Retracted after bitter tirade by ikegami. Thanks for setting me straight in such a civil manner. | [reply] |
This is closely related to the concept of the default input operator
What are you talking about???
- $_ is not an operator, at least no more so than $x.
- Some functions default to using $_ as an argument, but that is unrelated to this thread.
- $_ has nothing to with input.
- How can an input operator have anything to do with this?
And the rest of the post is no better. So many errors!
sub a{ return 1, 2, 3 } a();
This evaluates what a() returns, in scalar context. $_ gets the last
value returned by a(). In this case, $_ is 3, or True if evaluated in
Boolean context. If you tested $x = a(), you'd get the same True
result, with $x equal to 3.
- That code doesn't provide enough information to determine in which context a() is evaluated. If anything, void context is implied.
- Nothing is assigned to $_.
- If a() is evaluated in scalar context, then it makes no sense to talk about the last value it returns as it only returns one.
sub a{ return 1, 2, 0 } a();
$_ gets the last value returned by a(), as before. In this case, $_ is
0 in scalar context, or False in Boolean context!
- Nothing is assigned to $_.
- The same value is returned by the comma operator in both "boolean context" and scalar context.
@a = (undef, undef); @a;
This array is evaluated in scalar context because we haven't done
anything to force list context. An array, evaluated in scalar context,
is always the number of elements it contains.
- That code doesn't provide enough information to determine in which context a() is evaluated. If anything, void context is implied.

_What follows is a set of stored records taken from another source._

Calculated properties

Compound, Symmetry, System, Theory, Remark, Result
SrLa, "P-6m2, #187", -, DFT-PBEsol, -, electronic density of states near the Fermi level (within about 0.2 eV) 1.698 states/eV per atom; mean Fermi speed 2.132 10⁵ m/s; arithmetic mean of the Voigt and Reuss shear moduli 9.95 GPa; modulus of elasticity (Hill average) 25.75 GPa; C11 34.62 GPa; C12 20.87 GPa
FeNiB2(0 1 0) surface, "Pmc21, #26", 11.8 Å thin film, DFT (r2SCAN), doubtful, electronic density of states near the Fermi level (within about 0.2 eV) 0.613 states/eV per atom
WReS2Te2, "Pm, #6", "nanosheet, 1-layer-thick film", PBE+D3(BJ), -, electronic density of states near the Fermi level (within about 0.2 eV) 0.406 states/eV per atom
L10 MnGa(1 1 0) surface, -, 3.8 Å thin film, DFT (r2SCAN), -, electronic density of states near the Fermi level (within about 0.2 eV) 0.634 states/eV per atom; DOS spin polarization near EF -31.46 %; maximum atom-resolved spin moment 3.909 μ_B
PtCu(1 0 0) surface, "C2/m, #12", 6.6 Å thin film, DFT (LDA), -, electronic density of states near the Fermi level (within about 0.2 eV) 0.884 states/eV per atom
TaNbRu2(1 1 0) surface, "P4/mmm, #123", 8.5 Å thin film, DFT-PBEsol, -, electronic density of states near the Fermi level (within about 0.2 eV) 0.978 states/eV per atom
CdGePAs(11-20) surface, "R3m, #160", 6.1 Å thin film, DFT (r2SCAN), -, electronic density of states near the Fermi level (within about 0.2 eV) 0.388 states/eV per atom
GeSi3C3Sn(11-20) surface, "P3m1, #156", 8.4 Å thin film, DFT-PBE, -, electronic density of states near the Fermi level (within about 0.2 eV) 0.224 states/eV per atom
MgNSe3, "R-3, #148", -, DFT (LDA), -, electronic density of states near the Fermi level (within about 0.2 eV) 0.161 states/eV per atom
HfZrSi2(0 1 0) surface, "Pmc21, #26", 10.6 Å thin film, DFT-PBE, -, electronic density of states near the Fermi level (within about 0.2 eV) 0.666 states/eV per atom
RhCu2, "I4/mmm, #139", -, PW91, -, electronic density of states near the Fermi level (within about 0.2 eV) 1.075 states/eV per atom; mean Fermi speed 3.177 10⁵ m/s
NaMoO2, "R-3m, #166", -, DFT-PBE, -, electronic density of states near the Fermi level (within about 0.2 eV) 0.262 states/eV per atom; mean Fermi speed 6.339 10⁵ m/s
Pt2S2SeTe, Cm, -, DFT-PBEsol, -, electronic density of states near the Fermi level (within about 0.2 eV) 0.231 states/eV per atom
TiAu3(1 0 0) surface, "I4/mmm, #139", 8.5 Å thin film, DFT-PBE, -, electronic density of states near the Fermi level (within about 0.2 eV) 0.733 states/eV per atom; DOS spin polarization near EF 18.33 %; maximum atom-resolved spin moment 0.370 μ_B
TiNbB2(0 1 0) surface, "Amm2, #38", 9.9 Å thin film, DFT (LDA), -, electronic density of states near the Fermi level (within about 0.2 eV) 0.647 states/eV per atom
rhodium germanide, -, "(100)-oriented film, ca. 9 Å thick, outermost germanium exchanged for silicon", WC, -, electronic density of states near the Fermi level (within about 0.2 eV) 0.606 states/eV per atom
AgInTe2, R-3m, "(11-20) surface, 6.3 Å film", DFT-PBEsol, -, electronic density of states near the Fermi level (within about 0.2 eV) 0.553 states/eV per atom
La2BiO2, "I4/mmm, #139", -, DFT-PBE, doubtful, electronic density of states near the Fermi level (within about 0.2 eV) 0.161 states/eV per atom
silver(0 0 1) surface, "Fm-3m, #225", 12.0 Å thin film, DFT-PBE, -, electronic density of states near the Fermi level (within about 0.2 eV) 0.252 states/eV per atom
L12 TiPt3, Pm-3m, -, DFT-PBEsol, -, electronic density of states near the Fermi level (within about 0.2 eV) 0.418 states/eV per atom; mean Fermi speed 2.608 10⁵ m/s
CoNiAl, "P3m1, #156", -, DFT-PBEsol, -, electronic density of states near the Fermi level (within about 0.2 eV) 1.068 states/eV per atom; mean Fermi speed 2.116 10⁵ m/s; DOS spin polarization near EF -35.93 %; maximum atom-resolved spin moment 1.087 μ_B
FeTi2S4, "C2/m, #12", -, DFT-PBE, -, electronic density of states near the Fermi level (within about 0.2 eV) 0.640 states/eV per atom
ditungsten boride(1 0 1) surface, "I4/mcm, #140", 9.0 Å thin film, DFT (LDA), -, electronic density of states near the Fermi level (within about 0.2 eV) 0.578 states/eV per atom
CeRuPO(1 0 0) surface, "P4/nmm, #129", 6.0 Å thin film, DFT-PBEsol, doubtful, electronic density of states near the Fermi level (within about 0.2 eV) 1.357 states/eV per atom
HfMg(11-20) surface, "P-6m2, #187", 4.6 Å thin film, DFT-PBE, -, electronic density of states near the Fermi level (within about 0.2 eV) 1.366 states/eV per atom
CoNi2Si6, "Immm, #71", -, DFT (LDA), -, electronic density of states near the Fermi level (within about 0.2 eV) 0.154 states/eV per atom
rhodium, -, "(311)-oriented film, ca. 11 Å thick, outermost rhodium exchanged for platinum", DFT-PBE, -, electronic density of states near the Fermi level (within about 0.2 eV) 1.374 states/eV per atom
Nb2GeS, Imm2, "(010) surface, 5.2 Å film", DFT-PBE, -, electronic density of states near the Fermi level (within about 0.2 eV) 0.748 states/eV per atom
PdTeSe, "P3m1, #156", -, DFT-PBEsol, -, electronic density of states near the Fermi level (within about 0.2 eV) 0.430 states/eV per atom
CuBi(11-20) surface, "P63/mmc, #194", 8.7 Å thin film, PBE+D3, -, electronic density of states near the Fermi level (within about 0.2 eV) 0.365 states/eV per atom
2H-gold, -, -, DFT-PBE, doubtful, electronic density of states near the Fermi level (within about 0.2 eV) 0.314 states/eV per atom
MgSiTe3, "R3m, #160", "nanosheet, thickness of 2 layers", rVV10, -, electronic density of states near the Fermi level (within about 0.2 eV) 0.471 states/eV per atom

- There is no default context.
sub a{ return 1, 2, 0 } ($x,$y) = a();
We're still evaluating what a() returns, but here we've
forced list context. That means that $_ is assigned the
number of elements in the list returned, not the elements. It
doesn't matter what a() returns -- if it returns one or more
elements, $_ will be set to non-zero, or True in Boolean
context.
- List context isn't being forced, if there is such a thing.
- Nothing is assigned to $_, so most of that is just nonsense.
- The same value is returned by the list assignment operator in both "boolean context" and scalar context.
sub a{ return 1, 2, 0 } @arr = a();
Exactly the same as above.
- List context isn't being forced, if there is such a thing.
- Nothing is assigned to $_, so most of that is just nonsense.
- The same value is returned by the list assignment operator in both "boolean context" and scalar context.
(undef, undef);
An array is a container for a list. This is NOT an array,
and we haven't done anything to force list context, so we
have a list of scalars evaluated in scalar context. $_ is
set to the last element, which is undef -- or False in
Boolean context.
- There is no default context.
- That code doesn't provide enough information to determine in which context a() is evaluated. If anything, void context is implied.
- Nothing is assigned to $_.
- The same value is returned by the comma operator in both "boolean context" and scalar context.
sub a { return undef, undef } ($x, $y) = a(); if(not $x && not $y) { print "False\n" }
I think this is closer to what you're looking for. Whenever you don't
specifically lay out the condition you are testing, you are probably
testing $_.
No, it's not what he wants.
- It doesn't loop.
- The condition of the "if" statement relies on incorrect assumptions about precedence.
- A truth test is two levels removed from optiomal. (A defined test would be better, but testing whether the iterator returned anything at all would be best.)
I hope this helps.
Pure harm. Good thing the formatting makes it unreadable.